Nov 29, 2017 | Press Releases | 0 comments

29 NOVEMBER 2017

ENHANCED ROLE FOR MEMBER STATES HAS POSITIVES BUT ALSO RISKS

ICSA president Patrick Kent has welcomed the communication from the Commission on the future CAP saying it represented “an ambitious vision of the role of the Common Agricultural Policy while recognising that fair income for farmers and generational renewal had to be at the heart of it.”

However, Mr Kent said that the communication was under the shadow of uncertainty around the budget for the CAP post 2020. “Unless there is more CAP funding, it is pointless being more ambitious.”

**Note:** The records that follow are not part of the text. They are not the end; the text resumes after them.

Simulation summary

When the MoH2(EtCp)2/NH3 thermal ALD process for Mo on Mo(110) (doses: 10 Pa for 2 s then 100 Pa for 10 s, with 5 s purges) is calculated with a mean-field microkinetic model on optB88-vdW//rev-vdW-DF2 (worse than guessing on published processes) (remark: this model missed its lab check; the precursor already loosens a ligand as it lands; the model has no sink for the precursor's carbon, so any that stays limits growth; no growth of Mo, with solid MoN favoured; that may be false, as this functional puts deposition too far uphill; not yet steady), the net areal density of Mo atoms added per cycle at 100 °C is 0.00 atoms/nm².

With PBE, we obtain for WReS4 [P-6m2, #187] (fixed TaWS4 cell) an electronic density of states near the Fermi level (within about 0.2 eV) of 0.472 states/eV per atom, an electron spin polarization in an energy window around EF of 20.96 % and a maximum atom-resolved spin moment of 0.445 μB. Calculations on Al3CuPt [I4mm, #107] with PBEsol yield an average volume per atom of 14.2 Å³ per atom. Calculations on Hf3SiO8 [C2/m, #12] (+2% (010) biaxial strain) with PBE yield a reciprocal of the direction-averaged inverse hole effective mass of 2.621 m0 and a mean biaxial stress (tension positive) of 6.756 GPa. With LDA, we obtain for InMo3Se3 [P63/m, #176] (+3% axial strain along [11-20] at fixed cross-section) a computed E_gap of 0.00 eV. In the lab, unstrained InMo3Se3 (P63/m) shows a band gap of 0 eV (a metal, no gap). With MACE-MPA-0 (machine-learned potential), we obtain for Hf3MoC4 [Pm-3m] (remark: without LO-TO splitting) a maximum zone-center phonon frequency (no LO-TO splitting) of 599 1/cm. With MACE-MPA-0 (machine-learned potential), we obtain for Sn3Ag5Co4 [P3m1, #156] an average volume per atom of 16.5 Å³ per atom. Calculations on rocksalt ZnO [Fm-3m, #225] with PBE+D3(BJ) yield a calculated density of 6.845 g/cm3, a mean NN distance of 2.145 angstrom, a lattice constant a of 4.290 angstrom and an average Zn-site bond length (2 nearest neighbors) of 2.145 angstrom. In experiments on ZnO (Fm-3m), the density is 6.91 g/cm³ (rock salt) and a = 4.28 Å (rock salt, high-pressure allotrope). Calculations on rutile NbO2 [P42/mnm] with MACE-MPA-0 (machine-learned potential) yield an average volume per atom of 12.2 Å³ per atom. In the lab, NbO2 (I41/a) shows a volume of 11.59 Å³/atom (diffraction). Calculations on TiTaRuCo5 [Pmm2] (-1% biaxial strain in the (100) plane) with PBEsol yield an electronic density of states near the Fermi level (within about 0.2 eV) of 1.165 states/eV per atom, a strain energy Es of 3.070 meV atom⁻¹ and a mean biaxial stress (tension positive) of -3.883 GPa. Calculations on SnPbAs2 [P-6m2, #187] with WC (remark: doubtful) yield an electronic density of states near the Fermi level (within about 0.2 eV) of 0.236 states/eV per atom. With PET-OMAD-S+D3(BJ) (machine-learned potential), we obtain for AlGaNP [P3m1, #156] (+2% (0001) biaxial strain) an average volume per atom of 15.1 Å³ per atom. With TPSS, we obtain for ZrY2Ba [P-6m2, #187] (remark: doubtful: it includes the strain energy of another functional's geometry) a formation energy per atom of 0.24 eV/atom. With PET-OMat-S (machine-learned potential), we obtain for BiBa2SbS6 [Fm-3m, #225] a frequency of the lowest Γ-point optical mode (negative values denote imaginary frequencies) of -105.7 1/cm. Calculations on L10 FeNi [P4/mmm, #123] (-3% (001) biaxial strain) with PET-OMat-S (machine-learned potential) yield an average volume per atom of 10.6 Å³ per atom. As measured, unstrained FeNi (P4/mmm) has a volume of 11.49 Å³/atom (diffraction). Calculations on CoAgO2 [R-3m, #166] (+1.5% [0001] uniaxial strain) with HSE06 (remark: doubtful: the step to a band edge, which was taken from another method's bands, may not hold here) yield a computed lowest direct band-gap energy E_dir of 3.280 eV. Calculations on Ta4C5 [I4/m, #87] with SevenNet-l3i5 (machine-learned potential) yield an elastic constant C44 of 129.9 GPa.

wurtzite aluminum arsenide (space group P6₃mc), (112̄0) surface, 4.0 Å thick | DFT-PBEsol | electron affinity: 3.78 eV; vs measured: AlAs (F-43m): electron affinity 3.5 eV (approximate value)
zinc oxide, (101̄0)-oriented slab, slab thickness of about 11 Å | HSE06@PBE | electron affinity: 4.87 eV
ordered Mg₀.₅Zn₀.₅SnO₃ (space group R3) | DFT-PBE | volume: 11.8 Å³ per atom
CrMnB₈ (space group C2/m) | MACE-MPA-0 (machine-learned potential) | bulk modulus: 297 GPa
MnAu₂ (space group I4/mmm), (001) surface, 12.9 Å thick | DFT-PBEsol | work function: 4.87 eV
ordered NiGe₀.₅Si₀.₅, (010)-oriented slab, ~12 Å thick, indexed on the ordered crystal's axes, outermost Ge replaced by Sn | DFT-PBE | density of states within about 0.2 eV of the Fermi level: 0.442 states/eV per atom
TaSiC2 (space group P63mc), neutral Si vacancy, 32-atom cell | DFT (LDA) | density of states within about 0.4 eV of the Fermi level: 0.353 states/eV per atom
ordered In₀.₅Al₀.₅P₀.₂₅As₀.₇₅ (space group Pm), lead on the indium site (PbIn) (next to 3 As and 1 P), 25% Pb doping | DFT (LDA) | theoretical gap between filled and empty levels: 0.000 eV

DFT results

compound  symmetry  case  theory  volume [Å³/atom]  measured
hexagonal WO3  P6/mmm, hexagonal  -  LDA  15  volume 14.99 Å³/atom (diffraction)
CaH2GeO4  I-42d, tetragonal  external pressure of 6 GPa  CHGNet 0.3.0 (machine-learned potential)  10  -
MnSe  P63/mmc  +1% biaxial strain in the (10-10) plane  MACE-MPA-0 (machine-learned potential)  20  unstrained MnSe (P63mc): volume 24.70 Å³/atom (diffraction)
B2 NiMn  -  -3% axial strain in the [111] direction  revPBE  13  unstrained NiMn (Pm-3m): volume 13.23 Å³/atom (diffraction)
InGaPAs  P3m1, trigonal  -  GFN1-xTB (tight binding)  24  -
ZrSiC2  P3m1, trigonal  -  PET-OMat-S (machine-learned potential)  13  -
SrBi  Cmcm, orthorhombic  external pressure of 1.5 GPa  GGA-PBEsol  34  -
ordered In0.75Al0.25Sb  Cm, monoclinic  (010) in-plane biaxial strain of +1%  r²SCAN  34  -
PbZnSSe  Pmm2, orthorhombic  -  WC  25  -
delafossite CuInO2  R-3m, rhombohedral  -  optB88-vdW  14  volume 13.60 Å³/atom (diffraction)
PtNiCu2  C2/m, monoclinic  -  EAM (force field)  12  -
Pb2ZrSnO6  P4mm, tetragonal  P4mm configuration, 33% heteroatomic pairs  r²SCAN  14  -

DFT results

Compound, Space group, Functional, Remark, Mixing enthalpy with respect to R3m YSc2AlN4 and R3m YIn2AlN4 [meV/atom]
ordered YSc0.5In1.5AlN4, Pm, r2SCAN, doubtful: it includes the strain energy of another functional's geometry, 13.57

FeCoP2 (space group #26) was studied in r²SCAN, where its volume equals 11.3 Å³/atom.
Within r2SCAN+rVV10, Bi2Se3 (space group #185) is found to have a net magnetic moment μ of 0.00 μB per atom.
Within r²SCAN, Ag7O8 (space group #225) is found to have a net magnetic moment μ of 0.00 μB per atom.
Within r2SCAN+rVV10, 3R-MoS2 (space group #160) is found to have a calculated monolayer Eg,dir − Eg of 0.06 eV, a monolayer ionization potential of 6.15 eV, a vacuum-level shift from one side of a freestanding layer to the other of 0.00 eV, a calculated Eg(monolayer) − Eg(bulk) of 0.72 eV and a net sheet magnetisation of a free-standing layer of 0 μB per nm².
Within r2SCAN+rVV10, Pb7S2Br10 (space group #6) is found to have a formation energy of -0.96 eV/atom.
Within LDA linear response, YFe2Br (space group #164) (transition: Curie) is found to have a θCW (linear response) of 914 K and a spin-wave bandwidth (linear response) of 521 meV.
Within r²SCAN, HfOsGa2 (space group #63) is found to have a net magnetic moment μ of 0.00 μB per atom.
Rb2KFeF6 (space group #225) was studied in GGA-PBE, where its theoretical density equals 3.42 g cm⁻³, its decomposition energy (negative if stable) equals -8 meV per atom and its crystal binding energy relative to isolated atoms equals 4.04 eV/atom.
Within r²SCAN, LuTaN2 (space group R3m) is found to have a formation energy of -1.60 eV/atom.
Within r²SCAN, Ti2VAs2 (space group I4/mmm) is found to have a volume of 15.8 Å³/atom.
Bi2O2S (space group #58) was studied in HSE, where its calculated direct band gap equals 2.04 eV and its calculated band gap with SOC equals 1.26 eV.
Within r²SCAN, KGaH2 (space group #63) is found to have a theoretical density of 2.56 g cm⁻³, a decomposition energy (negative if stable) of -49 meV per atom and a crystal binding energy relative to isolated atoms of 2.40 eV/atom.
r2SCAN+D4 gives a (010) slab of Zn2CdSe3 in Cc (12.3 Å film) a surface energy of 0.5 J/m².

| compound | space group | system | experiment | theory | cell volume per atom [Å^3/atom] |
|---|---|---|---|---|---|
| L12 scandium trialuminide | Pm-3m | -3% (110) biaxial strain | - | PET-OMAD-S (machine-learned potential) | 16 |
| infinite-layer CaCuO2 | - | at 20 GPa | - | DFT-PBEsol | 10 |
| rock-salt TiC | Fm-3m | +1.6% biaxial strain in the (110) plane | unstrained TiC (Fm-3m): volume 10.13 Å³/atom (diffraction) | rVV10 | 11 |
| KO3Br | R3m | - | volume 16.95 Å³/atom (diffraction) | SevenNet-0 (machine-learned potential) | 19 |
| c-boron monoarsenide | - | -1.5% (001) biaxial strain | unstrained BAs (F-43m): volume 13.63 Å³/atom (diffraction) | DFT-r2SCAN | 13 |
| TiSi2C3 | I-4m2 | - | - | DFT-PBE | 11 |
| hcp Li | P63/mmc | +3% uniaxial strain along [0001] | unstrained Li (P63/mmc): volume 21.34 Å³/atom (78 K, diffraction) | revPBE+D3(BJ) | 18 |
| K2MgI4 | I4/mmm | - | - | DFT-PBE | 43 |
| aluminium | - | +0.5% (110) biaxial strain | unstrained Al (Fm-3m): volume 16.60 Å³/atom (diffraction) | PET-OMAD-S (machine-learned potential) | 16 |
| hexagonal tungsten monocarbide | P-6m2 | - | volume 10.38 Å³/atom (300 K, diffraction) | DFT-r2SCAN | 10 |
| platinum | - | - | volume 15.09 Å³/atom (diffraction) | DFT (LDA) | 15 |
| Pb2CdTe3 | P-3m1 | - | - | DFT (LDA) | 30 |
| rock-salt SiC | Fm-3m | - | SiC (R3m): volume 10.36 Å³/atom (diffraction) | DFT-PBE | 8 |
| K4BeP2 | R-3m | - | volume 32.36 Å³/atom (diffraction) | DFT-PBEsol | 31 |
| β-sodium azide | - | at 2.5 GPa | - | DFT (LDA) | 12 |
| ZrTiGe2 | R-3m | - | - | DFT-PBEsol | 18 |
DFT results

Task: estimate the r2SCAN result for tetragonal Sn4AlPt15 [P4/mmm, tetragonal].
Answer: volume per atom 16.0 Å^3/atom

Q: What does r2SCAN give for orthorhombic AlLa2Ge2 [Immm, orthorhombic]?
A: The volume per atom is 24.6 Å^3/atom.

Q: What does r2SCAN+rVV10 give for rhombohedral scandium sesquitelluride [R-3m, rhombohedral]?
A: The volume per atom is 30.0 Å^3/atom.
Experimentally, Sc2Te3 (Fddd) has a volume of 29.41 Å³/atom (298 K, diffraction).

Q: What does r2SCAN give for hexagonal Zn2Ta [P6_3/mmc, hexagonal]?
A: The volume per atom is 14.5 Å^3/atom.

Task: estimate the r2SCAN+rVV10 result for orthorhombic GeS [Pnma] (no spin).
Answer: volume per atom 21.1 Å^3/atom
When GeS (Pnma) is measured, the volume is 20.48 Å³/atom (diffraction).

Task: estimate the r2SCAN result for tetragonal CoTa4Ge [I422, tetragonal] (no spin).
Answer: volume per atom 16.0 Å^3/atom

Task: estimate the PBEsol result for RhPd2 [P-3m1].
Answer: volume per atom 14.2 Å^3/atom

Task: estimate the r2SCAN+rVV10 result for KCdSb [P63/mmc].
Answer: volume per atom 33.4 Å^3/atom

Task: estimate the r2SCAN result for K3AuTe [Pnma].
Answer: volume per atom 45.9 Å^3/atom

Q: What does r2SCAN give for Na6Si2Se7 [C2/c]?
A: The volume per atom is 25.8 Å^3/atom.
Measurements on it find a volume of 25.80 Å³/atom (diffraction).

Task: estimate the r2SCAN+rVV10 result for cubic Al16Pd7Hf6 [Fm-3m, cubic].
Answer: volume per atom 16.0 Å^3/atom

Task: estimate the r2SCAN+rVV10 result for orthorhombic Sn2Ca3O7 [Cmc2_1, orthorhombic].
Answer: volume per atom 12.9 Å^3/atom

Task: estimate the HSE06 result for rhombohedral InZnPS [R3m, rhombohedral].
Answer: volume per atom 23.1 Å^3/atom

Q: What does r2SCAN+rVV10 give for monoclinic In2CaF8 [C2/m, monoclinic]?
A: The volume per atom is 14.3 Å^3/atom.

Q: What does r2SCAN give for rhombohedral Bi2SeS2 [R-3m, rhombohedral]?
A: The volume per atom is 28.4 Å^3/atom.

Q: What does r2SCAN give for monoclinic In2LiAsTe2 [Cc, monoclinic] (no spin)?
A: The volume per atom is 31.6 Å^3/atom.

Q: What does r2SCAN give for ScHf2N3 [P-3m1]?
A: The volume per atom is 11.5 Å^3/atom.

Task: estimate the r2SCAN result for orthorhombic CuLaBaSe3 [Pnma, orthorhombic].
Answer: volume per atom 28.2 Å^3/atom

Task: estimate the r2SCAN+rVV10 result for orthorhombic RuZnO4 [Cmmm, orthorhombic].
Answer: volume per atom 10.5 Å^3/atom

Task: estimate the HSE06 result for monoclinic Sr4BaO5 [C2/m, monoclinic].
Answer: volume per atom 17.9 Å^3/atom

Q: What does r2SCAN give for pyrochlore lead pyrotantalate [Fd-3m, cubic]?
A: The volume per atom is 14.0 Å^3/atom.

Q: What does r2SCAN give for rhombohedral discandium carbide [R-3m, rhombohedral] (no spin)?
A: The volume per atom is 17.7 Å^3/atom.

Q: What does LDA give for hexagonal AlGaHf4C2 [P-6m2, hexagonal]?
A: The volume per atom is 15.7 Å^3/atom.

Q: What does r2SCAN give for monoclinic In16MoTi47 [Cm, monoclinic]?
A: The volume per atom is 18.3 Å^3/atom.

Regarding plans to give member states more flexibility around the design of individual CAP programmes, Mr Kent said that while there were potential attractions to this strategy he would be worried that some member states would go over the top in terms of regulations and implementation in a way that would disadvantage their farmers compared to other member states’ farmers. “ICSA would also be worried that the drafting of individual member state CAP programmes could get bogged down in endless tic-taccing between the Department and Commission, leading to delayed payments and potentially unforeseen penalties afterwards in EU audits.”

“However, on the upside this might be the opportunity to solve previously intractable problems like land eligibility payments on the basis that the EU should not be dictating whether a bit of farm roadway should be eligible or not. Even more significant might be the possibility to devise a better scheme for suckler or sheep farmers but of course, the downside to that might be that France, for example, might outdo us leaving their suckler or sheep farmers way more competitive. This could have unforeseen consequences in terms of who ends up exporting weanlings to Italy or Turkey.”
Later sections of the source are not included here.